Coding: The Art of Losing Interest and Finding Purpose

I felt there was a gap in the availability of a particular application on the Linux platform that had equivalents on Windows and Mac OS. To remedy this, I started collecting the data sources I would need to tap into, came up with a list of requirements for the first build (can’t escape my Business Analyst tendencies), and started with some basic code to lay the framework for where I’d like to take the app. It’s all very easy to do these things. About four days in however, something happened:

I Began to Lose Interest

I felt like something was missing. It wasn’t that I needed to think of a snazzier application title or think through the GUI design further to get more excited about developing this app. It was more than the development language and the libraries I would need to use. I was losing interest because I felt like the application didn’t have much of a purpose. It would work, but would it fill the gap I felt was missing?

This brought forth some interesting and probably helpful brainstorming that should have happened when I first started thinking about creating this new app. This isn’t for my day job, so I was doing this for fun. Was it still fun? Sort of, but all projects involve drudgery during certain parts of the work. What I began to realize was that there was scope creep in my original design. I kept looking for new ways to bring value to what I was creating, but I began to doubt the app would bring much value in the first place. I wrote down some of the following observations in my notepad:

  • Applications should serve a purpose and make the users’ lives easier. It’s literally what computers were designed for in the first place. Apps can also create a need if it leads to an opportunity for users to improve their lives. I placed a question in my notepad – Does this application make the user’s life easier? The answer was a “maybe,” and honestly, that’s just not good enough.
  • Just because a gap exists doesn’t mean it should be filled. A gap doesn’t equal a need. For example, just because you don’t have any golf balls at the baseball game doesn’t mean you need one to play the game. Perhaps there are no applications of a certain type available because the use case is simply not there. It might be that no one has devoted energy to creating the application that is missing. But it’s a question worth asking, because if I wasn’t all that thrilled about using it, why would I want to publish it for someone else to use? Would others be as bored as I was feeling?

Back to Basics

Developing the use case should have been my first step. For example, if someone could quickly gather the information they needed from the Internet, then why would an app that did the same thing be necessary?
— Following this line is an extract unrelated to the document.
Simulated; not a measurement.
{"material": "In in Co at 800 K", "family": "solutes at the grain boundaries of liners, plugs and other chip metals", "design": {"metal": "Co", "solute": "In", "kelvin": 800}, "subject": "A solute's segregation to high-angle grain boundaries of a metal", "method": "The DFT code: r²SCAN with PAW at 420 eV and Gaussian smearing of 0.2 eV, extrapolated to none, with spin where the host is Co, and a starting spin on solutes that may keep one. One solute lies in a crystal of 96 to 128 atoms, or at one of three high-angle boundaries in a periodic bicrystal of 80 to 112. The learned potential PET-OMat (or PET-MAD, for Ti, and for O and F in Co, Mo and W) picks up to four sites at each, and DFT relaxes them. The boundaries' widths, the harmonic vibrations and the thermal expansion come from such a potential. White and Coghlan's isotherm combines the sites. Each energy is corrected, from DFT's stress, for the strain that the cell would release if the grain could swell or the boundary widen. The boundary's stiffness is the potential's.", "check_against_measurements": {"summary": "No usable free energy of one solute was found measured in any of these metals, so the checks are on others. On fourteen pairs in Cu, Ni, Al, Pt and Nb, the change between two solutes was 0.28 eV off, against 0.46 for predicting no change, and on ten in Fe it was 0.55 against 0.35, mostly since P and S were 1.1 and 0.7 eV too strong, with nearly every large change in the right direction. The measured values were about 0.6 of ours, so the error grows with the strength. Four pairs in hcp metals were checked, which is too few for a verdict. Ca and Y in Mg (−0.37 and −0.25 eV) were near the −0.32 and −0.27 that we derived from single boundaries' profiles (Mouhib 2024, whose own value from the peak is about −0.16, and Robson 2016). Co and Cr in Zr were too strong by 1.2 and 0.5 eV, against tracer diffusion's −0.07 and 0 (Corvalán Moya 2007), and the cause is unchecked. In an as-grown Ru film, which needn't be at equilibrium, one impurity that segregates in our calculation wasn't enriched at the boundaries (Wang and co-workers). Nothing checks the deepest site or the added volume, and the clean boundaries' energies, which the reports print, failed a check against hot metals, by threefold in W and Mo.", "properties": {"free energy of segregation to the boundaries": {"bar": "unchecked", "least_change_taken_as_resolved": "0.7 eV"}}, "failed": {"a clean boundary's energy": "an error in a change of 0.60 in the logarithm, against a bar of 0.30 and 0.50 for predicting no change"}}, "limits": "Three ordered boundaries stand for a polycrystal's. The sites fill independently, so solutes neither attract nor repel one another, beyond their own images 5 to 10 Å away. Whether the solute would dissolve or precipitate isn't tested. A site is set aside if the boundary rebuilds around it and stays so without the solute. In the small cell one grain can slide about 1 Å towards a solute. Such sites are kept, and their number is rough. A solute with no preference comes out near −0.05 eV, since the sites that are counted can make several monolayers. The boundaries in Ti, hcp Co and Au include twins or other boundaries of low energy, since some that are more general rebuild in the potential. r²SCAN in the DFT code gives hcp Co a fault of −75 mJ/m², against a measured 27 (Korner 1983), and magnetises Pd, which is held nonmagnetic here. The causes are unchecked. A solute with spin starts from one state in each cell, and no lower one is sought. In test cells of non-magnetic metals, of which only Cu's had a grain boundary, other starts lowered none by more than 0.13 eV, except Co in Au (0.7 eV). At the twist boundaries of Ti and hcp Co, the k-mesh lacks some of the cell's symmetry along its long axis, which the DFT code may warn of. The effect wasn't measured.", "values": [{"property": "volume that one dissolved atom adds", "value": 8.832, "unit": "Å³"}, {"property": "free energy of segregation to the boundaries", "value": -0.87, "unit": "eV"}, {"property": "segregation energy at the deepest site that was calculated", "value": -1.253, "unit": "eV"}], "free_energy_of_segregation_eV_by_kelvin": {"400": -0.869, "500": -0.878, "600": -0.878, "700": -0.875, "800": -0.87, "900": -0.865}, "report": "Co is fcc here, with a = 3.514 Å and a bulk modulus of 210 GPa, and is ferromagnetic, with 1.95 µB an atom.\nIn the grain, In (in place of one Co, 12 neighbours at 2.59 Å and the next at 3.51) changes the volume by +8.83 Å³, or +81% of one Co atom's. The learned potential PET-OMat relaxed that cell, and r²SCAN relaxed it further.\nThe energy to move one In from the grain to each site, without vibrations, so that a negative one attracts it. The learned potential PET-OMat picked and first relaxed these sites, and r²SCAN in the DFT code relaxed them further wherever its forces asked for that. A site's number names a place in that clean boundary, and is the same for every solute in this metal. Its count can take in other sites that are nearly alike.\n  Σ5(210) tilt, clean 1.48 J/m² at 0 K:\n    -1.13 eV, counted as 7.2 sites/nm² (in place of one Co, 0.0 Å from site 3, 12 neighbours at 2.66–2.69 Å and the next at 3.48)\n    -0.78 eV, counted as 14.5 sites/nm² (in place of one Co, 0.4 Å from site 2, 12 neighbours at 2.54–3.00 Å and the next at 3.19)\n  Σ5(310) tilt, clean 1.42 J/m² at 0 K:\n    -1.25 eV, counted as 5.1 sites/nm² (in place of one Co, 0.1 Å from site 2, 14 neighbours at 2.65–2.84 Å and the next at 3.50)\n  Σ5(100) twist, clean 1.22 J/m² at 0 K:\n    -0.85 eV, counted as 6.5 sites/nm² (in place of one Co, with the grains slid, 12 neighbours at 2.64–2.69 Å and the next at 3.39)\nTo the three boundaries together, at 800 K and a quarter of a monolayer, the free energy of segregation is -0.87 eV. It would be -0.88 without the vibrations and thermal expansion, which are the learned potential's, on the structures that it relaxed.", "cells": [{"cell": "clean grain", "dft_version": "0.2.0", "k_mesh": [6, 6, 6], "energy_eV": -554207.6411889852, "stress_GPa": [[0.1289, 0.0, -0.0], [0.0, 0.1289, 0.0], [-0.0, 0.0, 0.1289]], "total_site_moment_bohr_magnetons": 210.28, "start_made_by": "the ideal lattice", "start_angstrom": {"symbols": ["Co", "Co", "Co", "Co", "Co", "Co", "Co", "Co", "Co", "Co", "Co", "Co", "Co", "Co", "Co", 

that is lower only once they have moved. For the states that count it found none more than 0.03 eV lower.", "With r²SCAN+rVV10, VASP also relaxed the states that are stable or nearly so in a larger supercell, of 114 atoms whose images lie 13.8 Å apart, and corrected them likewise. That changed their energies by −0.46 eV at 0, −0.40 eV at −1 and −0.38 eV at −2. In that cell they and the perfect crystal were last relaxed with four k-points in place of one, which by itself changed their energies by up to 0.02 eV. HSE06 wasn't run in that cell, and its energies at those charges are given the same changes. Any other charge takes the change of the nearest one that was repeated.", "As the Fermi level rises through the gap, the defect's charge goes from 0 to −1, then −2. (0/−1) lies 0.20 eV above the valence-band top and 1.25 eV below the conduction-band bottom. (−1/−2) lies 0.72 eV above the valence-band top and 0.73 eV below the conduction-band bottom. No positive state was found to be stable in the gap.", "Counting from the valence-band top, the study from r²SCAN+rVV10's energies, in HSE06's gap of 1.48 eV on r²SCAN's structure, has (0/−1) at 0.36 eV; (−1/−2) at 0.80 eV.", "At a charge of 0, it has 6 S at 2.60 Å, where Mo had 6 S at 2.39 Å. At a charge of −1, with one unpaired electron and 66% of the atoms' spin on six Mo and one Ce, it has 6 S at 2.60 Å, where Mo had 6 S at 2.39 Å. At a charge of −2, it has 6 S at 2.60 Å, where Mo had 6 S at 2.39 Å.", "In HSE06 some of the charge is in a band at a charge of +2 and +1, so those are left out.", "The defect's own relaxation in HSE06 gained 0.00 eV at 0, 0.00 eV at −1 and 0.00 eV at −2.", "At a charge of −1 the defect can capture an electron from the conduction-band bottom, which frees 0.73 eV. The atoms then move, by 0.4 amu^½ Å in mass-weighted distance, and give 0.02 eV to phonons, so the emission peaks at 0.70 eV. They relax too little within the cell for the phonons' energy to be told from noise, but by a classical estimate the band is 0.08 eV wide at half its height at 300 K. As it came, that energy is 40 meV, for a Huang–Rhys factor of 0.6, which is only for information. The two states' parabolas cross 5.1 eV up, which is the classical barrier to capture without light. Any error in HSE06's gap passes into these energies. This isn't the light of a transition within Ce's own d or f shells, which wasn't calculated. With so little relaxation the barrier can't be told from noise either. This hybrid's light, as it's calculated here, wasn't checked against measurement.", "Each layer's mean position in its plane was held, since in a supercell one defect can make whole layers slide, as it couldn't in a large crystal. Where Ce has a partly filled d or f shell, its levels are less sure, since its starting structures and spins come from semilocal functionals, and a hybrid too can misplace such a shell. Spin–orbit coupling is left out, though it is strong in the f shell of Ce. Not every starting structure settled in the search for a distortion that traps a hole at a charge of 0, so a lower state at a charge of +1 may have been missed."], "on DD-RSH-CAM": ["Our DFT code then relaxed the perfect cell and six of the defect's structures in DD-RSH-CAM, on the same lattice but without dispersion forces. The perfect cell's atoms moved by up to 0.02 Å, which gained 0.14 eV, and the defect's structures were given the same moves beforehand. The valence-band top is the perfect cell's highest level, moved by DD-RSH-CAM's step from its k-point to the true top. The gap of 1.47 eV is DD-RSH-CAM's by our DFT code on r²SCAN's structure, less the 0.02 eV by which relaxing narrowed it at the cell's k-point. DD-RSH-CAM's share of exact exchange falls from 100% at short range to 8% at long range, which is the inverse of the crystal's electronic permittivity, and is half way between at 0.3 Å. Where a band edge is made of d levels whose shell isn't full, DD-RSH-CAM's gap can be far too wide: by 1 to 3 eV in the monoxides from MnO to NiO (Liu et al., 2020, J. Phys.: Condens. Matter 32, 015502). In our tests it is 0.7 eV too wide in TiO₂, whose shell is empty, and in LiCoO₂, whose cobalt has no moment, it is 6.5 eV where HSE06 gives 4.2.", "At each structure's end our DFT code searched for a lower electronic state, with the net spin free. The atoms were held in that search, so it can miss a state that is lower only once they have moved. For the states that count it found none more than 0.03 eV lower.", "With r²SCAN+rVV10, VASP also relaxed the states that are stable or nearly so in a larger supercell, of 114 atoms whose images lie 13.8 Å apart, and corrected them likewise. That changed their energies by −0.46 eV at 0, −0.40 eV at −1 and −0.38 eV at −2. In that cell they and the perfect crystal were last relaxed with four k-points in place of one, which by itself changed their energies by up to 0.02 eV. DD-RSH-CAM wasn't run in that cell, and its energies at those charges are given the same changes. Any other charge takes the change of the nearest one that was repeated.", "As the Fermi level rises through the gap, the defect's charge goes from 0 to −1, then −2. (0/−1) lies 0.23 eV above the valence-band top and 1.23 eV below the conduction-band bottom. (−1/−2) lies 0.70 eV above the valence-band top and 0.76 eV below the conduction-band bottom. No positive state was found to be stable in the gap (though the crossing (+1/0) lies only 0.24 eV inside the valence band).", "Counting from the valence-band top, the study from r²SCAN+rVV10's energies, in HSE06's gap of 1.5 eV, has (0/−1) at 0.36 eV; (−1/−2) at 0.80 eV. That puts (0/−1) 1.12 eV and (−1/−2) 0.68 eV below HSE06's conduction-band bottom.", "At a charge of 0, it has 6 S at 2.60 Å, where Mo had 6 S at 2.39 Å. At a charge of −1, with one unpaired electron and 65% of the atoms' spin on six Mo and one Ce, it has 6 S at 2.60 Å, where Mo had 6 S at 2.39 Å. At a charge of −2, it has 6 S at 2.61 Å, where Mo had 6 S at 2.39 Å.", "In DD-RSH-CAM some of the charge is in a band at a charge of +2, so that state is left out.", "The defect's own relaxation in DD-RSH-CAM gained 0.00 eV at +1, 0.00 eV at 0, 0.00 eV at −1 and 0.00 eV at −2.", "At a charge of −1 the defect can capture an electron from the conduction-band bottom, which frees 0.76 eV. The atoms then move, by 0.4 amu^½ Å in mass-weighted distance, and give 0.02 eV to phonons, so the emission peaks at 0.74 eV. They relax too little within the cell for the phonons' energy to be told from noise, but by a classical estimate the band is 0.08 eV wide at half its height at 300 K. As it came, that energy is 40 meV, for a Huang–Rhys factor of 0.6, which is only for information. The two states' parabolas cross 5.8 eV up, which is the classical barrier to capture without light. Any error in DD-RSH-CAM's gap passes into these energies. This isn't the light of a transition within Ce's own d or f shells, which wasn't calculated. With so little relaxation the barrier can't be told from noise either. This hybrid's light, as it's calculated here, wasn't checked against measurement.", "Each layer's mean position in its plane was held, since in a supercell one defect can make whole layers slide, as it couldn't in a large crystal. Where Ce has a partly filled d or f shell, its levels are less sure, since its starting structures and spins come from semilocal functionals, and a hybrid too can misplace such a shell. Spin–orbit coupling is left out, though it is strong in the f shell of Ce. Not every starting structure settled in the search for a distortion that traps a hole at a charge of 0, so a lower state at a charge of +1 may have been missed."]}, "run_times": ["HSE06 single point, with a search for lower states, in our DFT code (54 atoms): 192 s on 8 vCPUs (AMD EPYC).", "HSE06 relaxation, with a search for lower states, in our DFT code (54 atoms): 106 s on 8 vCPUs (AMD EPYC).", "HSE06 band edges of the host in our DFT code (6 atoms): 6 s on 16 vCPUs (AMD EPYC).", "HSE06 relaxation, with a search for lower states, in our DFT code, 6 runs (54 atoms): 17 to 43 s each on one H200.", "DD-RSH-CAM single point, with a search for lower states, in our DFT code (54 atoms): 242 s on 8 vCPUs (AMD EPYC).", "DD-RSH-CAM relaxation, with a search for lower states, in our DFT code (54 atoms): 112 s on 8 vCPUs (AMD EPYC).", "DD-RSH-CAM band edges of the host in our DFT code (6 atoms): 6 s on 16 vCPUs (AMD EPYC).", "DD-RSH-CAM relaxation, with a search for lower states, in our DFT code, 6 runs (54 atoms): 28 to 65 s each on one H200.", "HSE06 single point, with a search for lower states, in our DFT code (54 atoms): 12 s on one H200.", "DD-RSH-CAM single point, with a search for lower states, in our DFT code (54 atoms): 12 s on one H200.", "HSE06 single point of a reference in our DFT code, 2 runs (1 atoms): 11 to 15 s each on 8 vCPUs (AMD EPYC).", "r²SCAN+rVV10 single point, with a search for lower states, in our DFT code, 4 runs (54 atoms): 63 to 320 s each on 8 vCPUs (AMD EPYC, Intel Xeon).", "r²SCAN+rVV10 single point of a reference in our DFT code, 2 runs (1 atoms): 4 s each on 8 vCPUs (AMD EPYC).", "G₀W₀ of the host in our DFT code (6 atoms): 5 s on 32 vCPUs (AMD EPYC).", "G₀W₀ of a doped supercell in our DFT code, 2 runs (54 atoms): 42 to 54 s each on 16 vCPUs (AMD EPYC)."]}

As a prerequisite for any large project moving forward, I should require myself to fill in the blank on the following statement: “This app will improve the life of the user by providing/doing ___________.” If I can’t fill in that blank, then that indicates that I may not have a very good use case and I probably don’t need to move forward with that idea.

I realized my original design had a lot of “fluff” in it to make the application more useful. If the core functionality didn’t provide enough value, why put in all the work to develop it all the way into a production release? If I had thought through the use case, looked at the available alternatives, then the app I started working on would likely not have left the drawing board.

Finding my Way Back /home

In all, I’m glad I started working on the application that should have never been. If I hadn’t, I wouldn’t have given thought to these questions that will likely drive more of my decisions, especially on larger efforts. One day projects, like PyKBLayoutOptimizer, are fun and thought-provoking, so I don’t really consider them to be in the same category. But I was planning on working on this application for months and maintaining it moving forward. That’s a lot of time to devote to something that might not prove very useful, or even worth it, in the long run. Anyways, that’s how I lost interest and found myself. Thanks for reading. Happy coding!